WHAT THIS TASK INVOLVES - Set down exactly, from the records below, the line with "[rev-vdW-DF2//r2SCAN+rVV10] otherwise H-covered" through the line with "[optPBE-vdW] tetragonal BaPtAuGe2", and nothing else.

+++ PROVIDED MATERIAL +++

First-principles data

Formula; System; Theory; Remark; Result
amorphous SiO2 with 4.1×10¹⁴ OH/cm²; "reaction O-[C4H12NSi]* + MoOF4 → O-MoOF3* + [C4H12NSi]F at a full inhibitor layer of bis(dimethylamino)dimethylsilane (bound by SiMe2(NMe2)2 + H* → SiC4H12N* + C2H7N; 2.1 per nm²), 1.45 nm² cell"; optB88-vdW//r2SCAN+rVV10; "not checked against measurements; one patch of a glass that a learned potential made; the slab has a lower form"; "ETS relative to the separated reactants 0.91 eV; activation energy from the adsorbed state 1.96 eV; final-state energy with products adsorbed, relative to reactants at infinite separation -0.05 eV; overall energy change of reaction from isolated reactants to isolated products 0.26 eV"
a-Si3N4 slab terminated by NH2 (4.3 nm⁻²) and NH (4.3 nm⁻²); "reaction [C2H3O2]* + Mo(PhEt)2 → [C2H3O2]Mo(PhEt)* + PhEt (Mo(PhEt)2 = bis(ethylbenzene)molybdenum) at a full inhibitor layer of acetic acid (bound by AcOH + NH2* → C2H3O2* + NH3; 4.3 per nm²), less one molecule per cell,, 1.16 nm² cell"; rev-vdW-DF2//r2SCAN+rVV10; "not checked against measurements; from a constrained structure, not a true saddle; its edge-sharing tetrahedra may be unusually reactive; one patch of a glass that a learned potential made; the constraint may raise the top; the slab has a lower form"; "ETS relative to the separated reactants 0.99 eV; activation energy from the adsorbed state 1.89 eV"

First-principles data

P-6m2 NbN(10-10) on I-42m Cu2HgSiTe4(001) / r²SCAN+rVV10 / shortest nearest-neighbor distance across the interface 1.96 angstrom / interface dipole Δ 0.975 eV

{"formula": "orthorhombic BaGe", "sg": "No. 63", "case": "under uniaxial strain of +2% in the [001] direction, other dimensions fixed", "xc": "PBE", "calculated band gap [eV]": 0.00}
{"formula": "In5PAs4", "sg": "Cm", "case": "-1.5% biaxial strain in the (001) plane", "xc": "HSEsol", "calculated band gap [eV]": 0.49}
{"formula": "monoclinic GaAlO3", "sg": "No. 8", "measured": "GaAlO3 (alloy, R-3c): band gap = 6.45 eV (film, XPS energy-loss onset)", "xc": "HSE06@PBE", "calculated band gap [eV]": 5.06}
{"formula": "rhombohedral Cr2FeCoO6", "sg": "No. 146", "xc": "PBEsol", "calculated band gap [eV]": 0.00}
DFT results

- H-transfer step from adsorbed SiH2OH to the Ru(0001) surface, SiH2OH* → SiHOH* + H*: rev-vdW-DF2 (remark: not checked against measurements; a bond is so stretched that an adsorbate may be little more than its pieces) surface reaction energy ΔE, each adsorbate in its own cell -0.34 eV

+++
+++ PROVIDED MATERIAL +++

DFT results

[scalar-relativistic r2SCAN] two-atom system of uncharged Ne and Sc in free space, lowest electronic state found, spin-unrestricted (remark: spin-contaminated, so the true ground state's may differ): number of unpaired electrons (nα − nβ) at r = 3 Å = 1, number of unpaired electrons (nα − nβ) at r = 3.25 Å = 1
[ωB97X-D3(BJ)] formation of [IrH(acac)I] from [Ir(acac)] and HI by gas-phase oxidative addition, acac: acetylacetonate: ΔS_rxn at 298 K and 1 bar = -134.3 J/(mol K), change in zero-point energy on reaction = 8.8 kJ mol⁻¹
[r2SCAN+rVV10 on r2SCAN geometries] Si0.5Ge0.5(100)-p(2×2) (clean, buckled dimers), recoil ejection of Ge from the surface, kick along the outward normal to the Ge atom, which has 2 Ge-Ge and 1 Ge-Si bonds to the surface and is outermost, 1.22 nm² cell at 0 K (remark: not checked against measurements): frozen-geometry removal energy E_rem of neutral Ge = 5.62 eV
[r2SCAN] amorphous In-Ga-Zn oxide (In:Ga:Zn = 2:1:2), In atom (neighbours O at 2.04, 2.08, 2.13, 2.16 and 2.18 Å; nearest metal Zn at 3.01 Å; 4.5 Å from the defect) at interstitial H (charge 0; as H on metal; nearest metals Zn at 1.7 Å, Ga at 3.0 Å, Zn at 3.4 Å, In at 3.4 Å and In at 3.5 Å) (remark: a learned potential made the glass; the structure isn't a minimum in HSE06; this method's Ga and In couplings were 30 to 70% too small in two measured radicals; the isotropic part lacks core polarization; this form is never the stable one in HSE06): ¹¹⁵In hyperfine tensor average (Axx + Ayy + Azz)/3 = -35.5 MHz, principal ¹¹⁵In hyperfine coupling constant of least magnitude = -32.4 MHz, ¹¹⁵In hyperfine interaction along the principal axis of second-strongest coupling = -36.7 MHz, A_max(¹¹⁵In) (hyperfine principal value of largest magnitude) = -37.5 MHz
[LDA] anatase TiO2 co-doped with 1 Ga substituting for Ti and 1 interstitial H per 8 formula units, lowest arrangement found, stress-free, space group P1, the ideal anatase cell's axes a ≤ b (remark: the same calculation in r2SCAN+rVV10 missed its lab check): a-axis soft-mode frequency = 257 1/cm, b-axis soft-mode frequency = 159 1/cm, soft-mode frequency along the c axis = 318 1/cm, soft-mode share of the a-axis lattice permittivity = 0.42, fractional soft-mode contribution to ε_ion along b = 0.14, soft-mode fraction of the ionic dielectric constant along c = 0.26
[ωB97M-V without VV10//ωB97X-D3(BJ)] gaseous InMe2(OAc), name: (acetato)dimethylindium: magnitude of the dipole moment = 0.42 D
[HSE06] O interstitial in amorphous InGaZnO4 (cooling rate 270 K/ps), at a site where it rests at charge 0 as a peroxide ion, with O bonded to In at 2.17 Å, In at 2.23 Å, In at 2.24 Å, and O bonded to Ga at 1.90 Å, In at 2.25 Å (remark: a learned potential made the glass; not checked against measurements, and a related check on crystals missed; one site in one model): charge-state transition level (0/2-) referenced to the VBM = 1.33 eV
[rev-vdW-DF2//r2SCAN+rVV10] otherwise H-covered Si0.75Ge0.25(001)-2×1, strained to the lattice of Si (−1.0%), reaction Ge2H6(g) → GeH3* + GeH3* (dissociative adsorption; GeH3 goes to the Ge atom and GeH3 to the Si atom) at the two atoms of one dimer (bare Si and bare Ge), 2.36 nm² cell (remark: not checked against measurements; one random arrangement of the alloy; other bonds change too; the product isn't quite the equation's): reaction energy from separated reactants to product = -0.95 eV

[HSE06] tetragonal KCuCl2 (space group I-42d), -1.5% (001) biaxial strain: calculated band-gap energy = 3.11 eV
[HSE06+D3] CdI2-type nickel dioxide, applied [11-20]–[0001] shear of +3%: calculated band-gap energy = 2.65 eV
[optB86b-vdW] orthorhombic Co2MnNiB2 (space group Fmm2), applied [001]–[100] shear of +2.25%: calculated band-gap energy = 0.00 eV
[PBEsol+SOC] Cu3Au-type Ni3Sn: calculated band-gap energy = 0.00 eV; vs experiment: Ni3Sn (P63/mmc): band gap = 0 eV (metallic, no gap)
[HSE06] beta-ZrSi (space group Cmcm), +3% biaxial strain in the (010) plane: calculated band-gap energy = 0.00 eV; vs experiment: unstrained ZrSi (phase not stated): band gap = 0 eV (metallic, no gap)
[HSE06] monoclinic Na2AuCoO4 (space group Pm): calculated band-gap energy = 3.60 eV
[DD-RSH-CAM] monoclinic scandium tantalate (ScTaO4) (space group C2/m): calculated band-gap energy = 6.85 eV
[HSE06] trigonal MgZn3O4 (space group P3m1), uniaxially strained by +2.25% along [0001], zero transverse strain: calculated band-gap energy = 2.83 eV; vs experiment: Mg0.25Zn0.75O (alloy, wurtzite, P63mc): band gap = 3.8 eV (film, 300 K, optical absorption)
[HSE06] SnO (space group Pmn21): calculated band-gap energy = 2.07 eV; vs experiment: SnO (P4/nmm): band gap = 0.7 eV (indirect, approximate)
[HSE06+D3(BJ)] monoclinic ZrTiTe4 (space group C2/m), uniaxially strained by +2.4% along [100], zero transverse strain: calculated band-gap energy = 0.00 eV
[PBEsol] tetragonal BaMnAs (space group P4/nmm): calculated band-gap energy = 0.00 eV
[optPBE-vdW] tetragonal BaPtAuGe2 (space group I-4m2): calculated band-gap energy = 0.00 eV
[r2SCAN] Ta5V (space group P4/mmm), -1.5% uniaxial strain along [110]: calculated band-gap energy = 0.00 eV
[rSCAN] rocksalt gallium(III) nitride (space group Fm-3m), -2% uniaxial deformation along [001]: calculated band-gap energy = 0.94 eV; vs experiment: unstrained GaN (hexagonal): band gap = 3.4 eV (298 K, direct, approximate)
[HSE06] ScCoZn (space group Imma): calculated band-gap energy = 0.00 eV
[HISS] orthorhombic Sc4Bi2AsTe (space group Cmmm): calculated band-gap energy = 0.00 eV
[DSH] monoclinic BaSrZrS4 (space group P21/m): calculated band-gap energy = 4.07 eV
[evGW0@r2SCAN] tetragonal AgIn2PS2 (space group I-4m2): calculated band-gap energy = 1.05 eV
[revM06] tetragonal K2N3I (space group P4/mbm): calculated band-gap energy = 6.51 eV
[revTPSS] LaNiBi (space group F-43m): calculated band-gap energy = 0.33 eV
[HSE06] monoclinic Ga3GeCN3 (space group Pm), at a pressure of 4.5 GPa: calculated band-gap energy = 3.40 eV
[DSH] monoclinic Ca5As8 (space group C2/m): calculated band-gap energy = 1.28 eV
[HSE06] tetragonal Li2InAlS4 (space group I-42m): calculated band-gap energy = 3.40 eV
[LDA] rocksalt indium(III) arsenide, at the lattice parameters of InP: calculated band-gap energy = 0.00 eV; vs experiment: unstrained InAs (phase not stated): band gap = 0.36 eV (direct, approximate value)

+++
+++ PROVIDED MATERIAL +++

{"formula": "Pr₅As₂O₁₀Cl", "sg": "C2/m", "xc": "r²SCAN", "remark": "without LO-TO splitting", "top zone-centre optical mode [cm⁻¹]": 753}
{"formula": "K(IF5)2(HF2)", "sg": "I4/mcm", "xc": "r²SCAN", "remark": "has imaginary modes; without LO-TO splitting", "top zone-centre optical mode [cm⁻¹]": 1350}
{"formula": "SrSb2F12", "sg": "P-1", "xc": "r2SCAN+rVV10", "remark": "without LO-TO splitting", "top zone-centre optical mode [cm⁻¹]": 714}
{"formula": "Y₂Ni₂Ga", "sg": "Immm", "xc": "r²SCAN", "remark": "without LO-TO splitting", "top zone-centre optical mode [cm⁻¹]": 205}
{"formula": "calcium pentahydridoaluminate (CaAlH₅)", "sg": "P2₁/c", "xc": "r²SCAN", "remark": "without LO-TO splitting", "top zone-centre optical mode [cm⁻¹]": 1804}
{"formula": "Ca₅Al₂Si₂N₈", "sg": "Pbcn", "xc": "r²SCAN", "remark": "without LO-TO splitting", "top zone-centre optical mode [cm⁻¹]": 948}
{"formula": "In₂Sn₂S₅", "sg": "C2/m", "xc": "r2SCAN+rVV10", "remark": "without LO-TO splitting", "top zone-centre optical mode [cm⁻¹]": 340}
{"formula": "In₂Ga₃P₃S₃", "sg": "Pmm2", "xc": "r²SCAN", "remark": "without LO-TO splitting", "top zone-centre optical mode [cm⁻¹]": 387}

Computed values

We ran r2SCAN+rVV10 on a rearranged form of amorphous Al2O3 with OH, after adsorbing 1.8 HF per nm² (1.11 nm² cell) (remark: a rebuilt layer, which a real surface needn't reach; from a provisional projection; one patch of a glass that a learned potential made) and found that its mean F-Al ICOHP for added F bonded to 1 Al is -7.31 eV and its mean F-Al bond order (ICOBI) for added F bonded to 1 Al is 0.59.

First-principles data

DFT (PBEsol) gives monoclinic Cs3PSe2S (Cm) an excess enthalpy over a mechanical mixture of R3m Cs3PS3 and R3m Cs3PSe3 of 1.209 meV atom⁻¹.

+++

ANSWER TO THIS TASK -
[rev-vdW-DF2//r2SCAN+rVV10] otherwise H-covered Si0.75Ge0.25(001)-2×1, strained to the lattice of Si (−1.0%), reaction Ge2H6(g) → GeH3* + GeH3* (dissociative adsorption; GeH3 goes to the Ge atom and GeH3 to the Si atom) at the two atoms of one dimer (bare Si and bare Ge), 2.36 nm² cell (remark: not checked against measurements; one random arrangement of the alloy; other bonds change too; the product isn't quite the equation's): reaction energy from separated reactants to product = -0.95 eV

[HSE06] tetragonal KCuCl2 (space group I-42d), -1.5% (001) biaxial strain: calculated band-gap energy = 3.11 eV
[HSE06+D3] CdI2-type nickel dioxide, applied [11-20]–[0001] shear of +3%: calculated band-gap energy = 2.65 eV
[optB86b-vdW] orthorhombic Co2MnNiB2 (space group Fmm2), applied [001]–[100] shear of +2.25%: calculated band-gap energy = 0.00 eV
[PBEsol+SOC] Cu3Au-type Ni3Sn: calculated band-gap energy = 0.00 eV; vs experiment: Ni3Sn (P63/mmc): band gap = 0 eV (metallic, no gap)
[HSE06] beta-ZrSi (space group Cmcm), +3% biaxial strain in the (010) plane: calculated band-gap energy = 0.00 eV; vs experiment: unstrained ZrSi (phase not stated): band gap = 0 eV (metallic, no gap)
[HSE06] monoclinic Na2AuCoO4 (space group Pm): calculated band-gap energy = 3.60 eV
[DD-RSH-CAM] monoclinic scandium tantalate (ScTaO4) (space group C2/m): calculated band-gap energy = 6.85 eV
[HSE06] trigonal MgZn3O4 (space group P3m1), uniaxially strained by +2.25% along [0001], zero transverse strain: calculated band-gap energy = 2.83 eV; vs experiment: Mg0.25Zn0.75O (alloy, wurtzite, P63mc): band gap = 3.8 eV (film, 300 K, optical absorption)
[HSE06] SnO (space group Pmn21): calculated band-gap energy = 2.07 eV; vs experiment: SnO (P4/nmm): band gap = 0.7 eV (indirect, approximate)
[HSE06+D3(BJ)] monoclinic ZrTiTe4 (space group C2/m), uniaxially strained by +2.4% along [100], zero transverse strain: calculated band-gap energy = 0.00 eV
[PBEsol] tetragonal BaMnAs (space group P4/nmm): calculated band-gap energy = 0.00 eV
[optPBE-vdW] tetragonal BaPtAuGe2 (space group I-4m2): calculated band-gap energy = 0.00 eV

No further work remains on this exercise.